Fed Chair Powell: Business debt is rising but does not pose a threat to the system

Key Points
  • Corporate debt is around record levels but is not posing a larger threat to the financial system, Fed Chairman Jerome Powell said Monday.
  • Problems could occur if the economy weakens, though banks are in the position to handle any sudden problems.
  • Powell said the Fed "continues to assess the potential amplification of such stresses on borrowers" but called those risks "moderate" at this point.

Federal Reserve Chairman Jerome Powell said rising levels of corporate debt need watching but so far do not pose a threat to the financial system.

The central bank chief spoke Monday at the Financial Markets Conference in Amelia Island, Florida, on assessing risks to the financial system a decade after the end of the financial crisis that caused the economy to sink into its worst downturn since the Great Depression.

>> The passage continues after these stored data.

Surrogate-model predictions for real and hypothetical materials

At the ML-r²SCAN level, tetragonal CoMnCr6 in No. 123 shows an imaginary part of the interband dielectric function at 0.75 eV of 25.4.

According to ML-r2SCAN+U, triclinic CaNiO4 in No. 2 (evaluated at temperature T = 300 K) has an ω at 90% κ_ph accumulation of 212 cm⁻¹.

According to ML-r2SCAN shifted to the HSE06 gap + spin-orbit coupling, monoclinic ScAs2I2 in No. 12 has an absorption coefficient at 589 nm from direct transitions of 13.1 per μm.

According to ML-r²SCAN, monoclinic Hf2Sr6Ge3O16 in No. 14 (evaluated at temperature T = 300 K) has a LTC along the c-axis of 1.72 W m⁻¹ K⁻¹.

# A fitted model's guesses (not first-principles results)

According to ML-DD-RSH-CAM, Mg on Y's site in YSc3O6 [P21/m] (remark: further charges may be stable) has a (0/−) charge transition level above the VBM of 1.54 eV.
At the ML-r²SCAN level, monoclinic Au3Ca2Sr [P21/c] shows a heat of formation of -0.80 eV/atom.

"Business debt does not present the kind of elevated risks to the stability of the financial system that would lead to broad harm to households and businesses should conditions deteriorate," Powell said in prepared remarks. "At the same time, the level of debt certainly could stress borrowers if the economy weakens."

The issue of corporate debt has surfaced as companies continue to use the low rates the Fed has provided to lever up their balance sheets.

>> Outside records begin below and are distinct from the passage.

A fitted model's guesses for materials that may not exist.

Task: estimate the ML-r2SCAN with HSE06 band edges result for a ZrC/Si(001) stack, with Er segregation (remark: this method failed a lab check; 4f levels left out).
Answer: electron barrier height 0.25 eV

Task: estimate the ML-r2SCAN with HSE06 band edges result for an YGe/InGaAs2(110) stack (remark: this method failed a lab check).
Answer: electron barrier height -0.20 eV

Task: estimate the ML-r2SCAN with HSE06 band edges result for an YIn/GaP(110) stack (remark: this method failed a lab check).
Answer: electron barrier height 1.07 eV

Q: What does ML-r2SCAN with HSE06 band edges give for a V3Pd/Si(110) stack (remark: this method failed a lab check)?
A: The electron barrier height is 0.47 eV.

Task: estimate the ML-r2SCAN with HSE06 band edges result for a MgY/In2AsP(001) stack (remark: this method failed a lab check).
Answer: electron barrier height -0.32 eV

Q: What does ML-r2SCAN with HSE06 band edges give for a VCoSi/β-Ga2O3(-201) stack (remark: this method failed a lab check)?
A: The electron barrier height is -0.03 eV.

Task: estimate the ML-r2SCAN with HSE06 band edges result for MgAg on α-Ga2O3(0001) (remark: this method failed a lab check).
Answer: electron barrier height 0.09 eV

Q: What does ML-r2SCAN with HSE06 band edges give for a NiAs/CdS(10-10) stack (remark: this method failed a lab check)?
A: The electron barrier height is 0.42 eV.

Q: What does ML-r2SCAN with HSE06 band edges give for a RhPb2/CdZnTe2(001) stack (remark: this method failed a lab check)?
A: The electron barrier height is 0.70 eV.

Task: estimate the ML-r2SCAN with HSE06 band edges result for a La5Si3/GaN(000-1) stack (remark: this method failed a lab check).
Answer: electron barrier height 0.96 eV

Task: estimate the ML-r2SCAN with HSE06 band edges result for a HfPd3/Si(110) stack, with B segregation (remark: this method failed a lab check).
Answer: electron barrier height 0.68 eV

Task: estimate the ML-r2SCAN with HSE06 band edges result for a Ta2Co/6H-SiC(0001) stack (remark: this method failed a lab check).
Answer: electron barrier height 0.93 eV

Task: estimate the ML-r2SCAN with HSE06 band edges result for Ni2Si on diamond(110) (remark: this method failed a lab check).
Answer: electron barrier height 4.38 eV

Task: estimate the ML-r2SCAN with HSE06 band edges result for a VRh/InGaAs2(110) stack (remark: this method failed a lab check).
Answer: electron barrier height -0.06 eV

Q: What does ML-r2SCAN with HSE06 band edges give for a MgGa2/GaAs(001) stack (remark: this method failed a lab check)?
A: The electron barrier height is 0.51 eV.

Q: What does ML-r2SCAN with HSE06 band edges give for an AuIn2/GaN(0001) stack (remark: this method failed a lab check)?
A: The electron barrier height is 0.71 eV.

Particular concern has been raised about companies whose bonds are rated close to junk and would have trouble rolling over that debt should rates continue to rise.

Powell said the Fed "continues to assess the potential amplification of such stresses on borrowers" but called those risks "moderate" at this point.

His speech focused solely on risks to the financial system and did not delve into monetary policy and the Fed's intentions regarding interest rates.

Instead, he discussed whether the run-up of debt could pose the type of danger to the system that the implosion of the subprime mortgage industry did back in 2008, when investment bank Lehman Brothers collapsed and set off a drought of liquidity that crippled Wall Street and the rest of the financial works.

At around $6.2 trillion, nonfinancial corporate debt is around record levels. Powell noted that individual businesses that have levered up do face risks of financial strain. But, he said, overall debt-to-GDP has risen at a rate consistent with other expansions and is not posing the threat of a bubble.

"Moreover, banks and other financial institutions have sizable loss-absorbing buffers," he said. "The growth in business debt does not rely on short-term funding, and overall funding risk in the financial system is moderate."

Debt is also well disbursed, he said. A low level of collateralized debt obligations, which are used to bundle corporate bonds for sale to investors, is held by the largest U.S. banks — with $90 billion of the roughly $700 billion outstanding.